╭─ Quoted passage

Market Overview

Is Abercrombie & Fitch About to Lose its Luster?


Today, retailer Abercrombie & Fitch (NYSE: ANF) stated that it expected its Q4 earnings to disappoint as holiday sales of its merchandise narrowed profit margins. The stock fell nearly 11% as the earnings fell short of analyst estimates. Same store sales remained relatively unchanged from a year ago, as sales declined across many US store locations. The company also stated that same store sales would also remain flat in 2012. "Results were extremely weak and the guidance points to a lack of any near-term prospects for a turnaround," said Edward Yruma, a Keybanc Capital analyst in an interview with Bloomberg. "The combination of higher input costs and the increased promotions made the depth of Abercrombie's results surprising."

Abercrombie has struggled recently with increased competition, as retailers such as Express (NYSE: EXPR), Ralph Lauren (NYSE: RL), and Aeropostale (NYSE: ARO) have offered clothing targeted at teens and young adults at similar or better price points, a key issue among young men and women who are dealing with the highest unemployment rates they have faced in decades. As a result, the retailer has struggled to increase prices in American stores, something they have done in European markets.

╰─

— Description of the task —
Please list the three retailers that the market overview gives as examples of Abercrombie's increased competition, each with its ticker symbol.

╭─ Supplied material

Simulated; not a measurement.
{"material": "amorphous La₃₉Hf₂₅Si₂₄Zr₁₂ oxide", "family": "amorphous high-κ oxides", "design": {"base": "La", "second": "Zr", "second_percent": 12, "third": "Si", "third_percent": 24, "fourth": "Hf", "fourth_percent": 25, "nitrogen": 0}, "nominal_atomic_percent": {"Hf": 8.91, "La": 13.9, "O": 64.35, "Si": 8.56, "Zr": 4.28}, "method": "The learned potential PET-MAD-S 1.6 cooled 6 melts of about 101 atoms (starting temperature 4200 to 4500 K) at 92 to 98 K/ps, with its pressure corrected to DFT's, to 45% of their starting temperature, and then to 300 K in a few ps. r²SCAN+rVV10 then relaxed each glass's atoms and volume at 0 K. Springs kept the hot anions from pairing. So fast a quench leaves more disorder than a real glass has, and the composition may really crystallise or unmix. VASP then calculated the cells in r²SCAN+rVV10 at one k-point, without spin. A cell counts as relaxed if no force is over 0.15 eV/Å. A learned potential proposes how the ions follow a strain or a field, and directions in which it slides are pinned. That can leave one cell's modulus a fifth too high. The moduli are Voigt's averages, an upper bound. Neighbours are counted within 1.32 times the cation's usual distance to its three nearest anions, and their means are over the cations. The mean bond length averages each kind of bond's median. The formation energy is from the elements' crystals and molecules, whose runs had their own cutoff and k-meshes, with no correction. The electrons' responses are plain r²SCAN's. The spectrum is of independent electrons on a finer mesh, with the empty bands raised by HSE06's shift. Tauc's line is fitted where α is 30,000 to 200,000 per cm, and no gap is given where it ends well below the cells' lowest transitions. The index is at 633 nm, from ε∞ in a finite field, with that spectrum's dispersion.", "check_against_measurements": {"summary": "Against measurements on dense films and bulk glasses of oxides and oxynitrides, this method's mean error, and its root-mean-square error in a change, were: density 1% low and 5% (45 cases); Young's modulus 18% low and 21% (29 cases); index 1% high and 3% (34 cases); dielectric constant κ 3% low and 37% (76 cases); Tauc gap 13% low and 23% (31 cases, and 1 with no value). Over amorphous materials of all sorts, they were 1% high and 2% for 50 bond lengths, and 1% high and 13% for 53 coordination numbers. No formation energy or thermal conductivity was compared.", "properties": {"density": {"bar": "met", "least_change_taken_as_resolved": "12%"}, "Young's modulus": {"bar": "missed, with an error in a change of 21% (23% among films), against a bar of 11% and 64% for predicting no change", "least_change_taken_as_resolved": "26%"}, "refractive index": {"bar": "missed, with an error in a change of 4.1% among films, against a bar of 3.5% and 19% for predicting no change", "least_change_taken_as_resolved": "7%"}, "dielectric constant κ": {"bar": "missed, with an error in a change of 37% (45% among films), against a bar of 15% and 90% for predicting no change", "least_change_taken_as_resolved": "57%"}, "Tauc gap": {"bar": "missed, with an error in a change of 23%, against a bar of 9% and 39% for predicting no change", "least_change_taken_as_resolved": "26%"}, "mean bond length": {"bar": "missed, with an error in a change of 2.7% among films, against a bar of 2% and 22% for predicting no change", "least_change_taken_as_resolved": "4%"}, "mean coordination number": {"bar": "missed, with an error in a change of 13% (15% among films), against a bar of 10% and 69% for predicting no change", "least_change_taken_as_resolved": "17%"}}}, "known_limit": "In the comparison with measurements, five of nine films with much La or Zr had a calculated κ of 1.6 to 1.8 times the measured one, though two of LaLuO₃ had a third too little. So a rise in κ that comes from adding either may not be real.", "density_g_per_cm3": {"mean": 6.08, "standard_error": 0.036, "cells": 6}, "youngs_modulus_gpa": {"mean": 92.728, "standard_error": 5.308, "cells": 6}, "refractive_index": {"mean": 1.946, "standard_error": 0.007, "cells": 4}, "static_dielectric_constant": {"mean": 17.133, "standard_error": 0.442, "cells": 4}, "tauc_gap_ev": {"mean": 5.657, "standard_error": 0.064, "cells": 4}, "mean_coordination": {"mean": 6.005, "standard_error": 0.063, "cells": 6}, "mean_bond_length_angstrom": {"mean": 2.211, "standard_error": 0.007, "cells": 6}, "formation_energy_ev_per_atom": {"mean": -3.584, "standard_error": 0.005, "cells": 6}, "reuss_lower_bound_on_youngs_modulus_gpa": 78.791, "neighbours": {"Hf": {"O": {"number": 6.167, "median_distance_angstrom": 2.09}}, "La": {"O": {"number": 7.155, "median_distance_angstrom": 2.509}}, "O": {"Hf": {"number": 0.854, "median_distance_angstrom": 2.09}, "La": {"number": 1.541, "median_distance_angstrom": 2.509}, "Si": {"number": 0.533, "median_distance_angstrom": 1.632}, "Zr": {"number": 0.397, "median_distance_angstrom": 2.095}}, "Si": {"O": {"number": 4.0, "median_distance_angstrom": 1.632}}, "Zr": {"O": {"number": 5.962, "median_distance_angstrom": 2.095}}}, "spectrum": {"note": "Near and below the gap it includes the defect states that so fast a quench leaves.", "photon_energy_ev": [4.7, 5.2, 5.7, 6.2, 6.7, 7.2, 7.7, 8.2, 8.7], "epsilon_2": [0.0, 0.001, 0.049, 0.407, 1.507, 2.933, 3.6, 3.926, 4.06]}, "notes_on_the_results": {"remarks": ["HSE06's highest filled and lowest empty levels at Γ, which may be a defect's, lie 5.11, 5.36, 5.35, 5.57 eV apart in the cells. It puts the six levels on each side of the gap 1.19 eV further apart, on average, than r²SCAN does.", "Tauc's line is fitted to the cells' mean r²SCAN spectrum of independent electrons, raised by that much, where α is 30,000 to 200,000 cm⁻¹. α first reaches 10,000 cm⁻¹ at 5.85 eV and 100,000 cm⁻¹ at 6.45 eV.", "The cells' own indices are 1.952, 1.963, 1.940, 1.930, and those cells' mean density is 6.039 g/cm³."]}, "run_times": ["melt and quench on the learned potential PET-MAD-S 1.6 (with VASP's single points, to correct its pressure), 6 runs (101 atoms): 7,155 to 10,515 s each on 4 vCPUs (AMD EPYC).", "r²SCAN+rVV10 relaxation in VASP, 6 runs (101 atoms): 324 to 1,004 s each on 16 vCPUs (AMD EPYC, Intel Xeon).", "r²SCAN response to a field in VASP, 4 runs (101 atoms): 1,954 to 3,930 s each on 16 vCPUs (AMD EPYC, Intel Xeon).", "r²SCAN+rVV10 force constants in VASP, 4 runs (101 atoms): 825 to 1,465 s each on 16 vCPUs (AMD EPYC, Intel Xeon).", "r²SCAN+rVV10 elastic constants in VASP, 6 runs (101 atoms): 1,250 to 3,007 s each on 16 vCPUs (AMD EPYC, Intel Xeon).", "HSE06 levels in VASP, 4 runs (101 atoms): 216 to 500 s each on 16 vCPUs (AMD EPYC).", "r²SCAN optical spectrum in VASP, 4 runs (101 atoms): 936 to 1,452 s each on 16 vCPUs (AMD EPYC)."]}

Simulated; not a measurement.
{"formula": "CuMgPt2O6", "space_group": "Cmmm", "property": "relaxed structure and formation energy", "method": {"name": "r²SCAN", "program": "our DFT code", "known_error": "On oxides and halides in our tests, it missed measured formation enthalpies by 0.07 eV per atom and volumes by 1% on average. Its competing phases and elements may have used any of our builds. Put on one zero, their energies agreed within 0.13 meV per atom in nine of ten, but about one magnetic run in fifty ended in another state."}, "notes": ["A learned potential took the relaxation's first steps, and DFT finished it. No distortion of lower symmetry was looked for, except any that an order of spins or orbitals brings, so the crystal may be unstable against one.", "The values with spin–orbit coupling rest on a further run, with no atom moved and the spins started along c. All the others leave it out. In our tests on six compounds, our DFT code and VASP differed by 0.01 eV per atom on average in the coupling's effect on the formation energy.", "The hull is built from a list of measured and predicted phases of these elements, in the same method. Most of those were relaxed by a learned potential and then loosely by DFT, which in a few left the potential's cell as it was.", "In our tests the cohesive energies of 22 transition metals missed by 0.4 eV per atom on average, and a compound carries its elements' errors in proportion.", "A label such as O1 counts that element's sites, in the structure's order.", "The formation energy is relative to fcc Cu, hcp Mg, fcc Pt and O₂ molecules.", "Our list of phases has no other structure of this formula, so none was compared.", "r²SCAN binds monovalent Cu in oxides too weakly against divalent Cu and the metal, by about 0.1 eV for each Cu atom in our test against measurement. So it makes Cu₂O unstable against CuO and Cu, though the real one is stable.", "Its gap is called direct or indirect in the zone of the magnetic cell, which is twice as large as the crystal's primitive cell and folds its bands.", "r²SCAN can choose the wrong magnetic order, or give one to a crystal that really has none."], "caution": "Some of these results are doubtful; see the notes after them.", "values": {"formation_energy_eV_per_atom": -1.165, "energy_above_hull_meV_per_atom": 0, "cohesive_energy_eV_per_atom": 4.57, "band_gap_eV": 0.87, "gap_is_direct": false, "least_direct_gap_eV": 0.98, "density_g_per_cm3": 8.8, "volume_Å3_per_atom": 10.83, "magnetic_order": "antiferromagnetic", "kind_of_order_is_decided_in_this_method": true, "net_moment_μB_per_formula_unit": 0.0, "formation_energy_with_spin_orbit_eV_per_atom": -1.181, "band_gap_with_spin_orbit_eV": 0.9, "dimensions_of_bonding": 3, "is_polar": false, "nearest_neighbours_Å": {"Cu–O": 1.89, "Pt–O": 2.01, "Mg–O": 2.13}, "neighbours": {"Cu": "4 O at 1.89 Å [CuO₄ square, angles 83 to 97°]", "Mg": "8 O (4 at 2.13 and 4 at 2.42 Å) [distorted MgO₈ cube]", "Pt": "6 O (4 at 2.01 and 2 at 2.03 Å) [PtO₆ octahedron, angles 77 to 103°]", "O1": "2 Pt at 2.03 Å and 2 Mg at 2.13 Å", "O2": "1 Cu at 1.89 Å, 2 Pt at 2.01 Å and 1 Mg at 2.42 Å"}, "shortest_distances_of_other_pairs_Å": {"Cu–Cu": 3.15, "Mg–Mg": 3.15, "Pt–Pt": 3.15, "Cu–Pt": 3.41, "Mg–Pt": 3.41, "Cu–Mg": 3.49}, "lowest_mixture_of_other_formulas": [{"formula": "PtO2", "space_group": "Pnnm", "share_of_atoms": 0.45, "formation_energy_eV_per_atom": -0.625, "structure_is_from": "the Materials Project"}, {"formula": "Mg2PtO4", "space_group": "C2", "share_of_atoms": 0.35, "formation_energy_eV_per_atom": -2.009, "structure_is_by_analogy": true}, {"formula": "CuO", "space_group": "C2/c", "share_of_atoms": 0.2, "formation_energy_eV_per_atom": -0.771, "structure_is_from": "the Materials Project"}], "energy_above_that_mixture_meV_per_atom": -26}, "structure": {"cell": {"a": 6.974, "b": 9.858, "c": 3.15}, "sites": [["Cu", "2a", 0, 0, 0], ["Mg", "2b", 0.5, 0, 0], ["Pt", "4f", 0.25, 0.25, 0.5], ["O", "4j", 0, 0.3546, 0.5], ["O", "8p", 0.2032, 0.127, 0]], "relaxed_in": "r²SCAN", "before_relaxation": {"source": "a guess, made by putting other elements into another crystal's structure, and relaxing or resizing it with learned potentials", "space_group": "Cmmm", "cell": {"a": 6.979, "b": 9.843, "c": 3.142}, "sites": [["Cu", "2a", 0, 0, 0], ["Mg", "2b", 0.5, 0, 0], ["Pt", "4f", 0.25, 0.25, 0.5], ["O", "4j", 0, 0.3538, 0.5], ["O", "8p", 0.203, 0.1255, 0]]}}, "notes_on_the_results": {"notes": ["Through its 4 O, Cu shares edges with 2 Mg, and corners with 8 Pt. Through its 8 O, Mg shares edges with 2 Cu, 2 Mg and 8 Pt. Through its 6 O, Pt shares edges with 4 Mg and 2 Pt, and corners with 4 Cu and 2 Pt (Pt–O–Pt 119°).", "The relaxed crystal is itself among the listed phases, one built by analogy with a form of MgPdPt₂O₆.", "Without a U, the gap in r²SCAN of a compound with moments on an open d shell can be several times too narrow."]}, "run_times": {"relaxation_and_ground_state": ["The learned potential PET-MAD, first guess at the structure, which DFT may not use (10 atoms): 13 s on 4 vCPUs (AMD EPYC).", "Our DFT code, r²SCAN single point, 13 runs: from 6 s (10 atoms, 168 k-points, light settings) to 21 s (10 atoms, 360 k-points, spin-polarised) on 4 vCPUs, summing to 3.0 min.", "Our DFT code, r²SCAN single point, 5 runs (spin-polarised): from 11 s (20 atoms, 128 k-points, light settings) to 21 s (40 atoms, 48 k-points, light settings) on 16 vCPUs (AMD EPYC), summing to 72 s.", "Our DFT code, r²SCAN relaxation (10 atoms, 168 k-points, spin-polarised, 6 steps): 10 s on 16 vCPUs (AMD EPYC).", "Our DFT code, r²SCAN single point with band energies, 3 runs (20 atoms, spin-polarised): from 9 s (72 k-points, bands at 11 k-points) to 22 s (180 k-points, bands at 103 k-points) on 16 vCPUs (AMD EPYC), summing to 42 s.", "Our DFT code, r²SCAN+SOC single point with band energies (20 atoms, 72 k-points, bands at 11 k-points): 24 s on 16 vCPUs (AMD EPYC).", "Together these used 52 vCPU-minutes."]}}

╰─

— Result of this task —
- Express (EXPR)
- Ralph Lauren (RL)
- Aeropostale (ARO)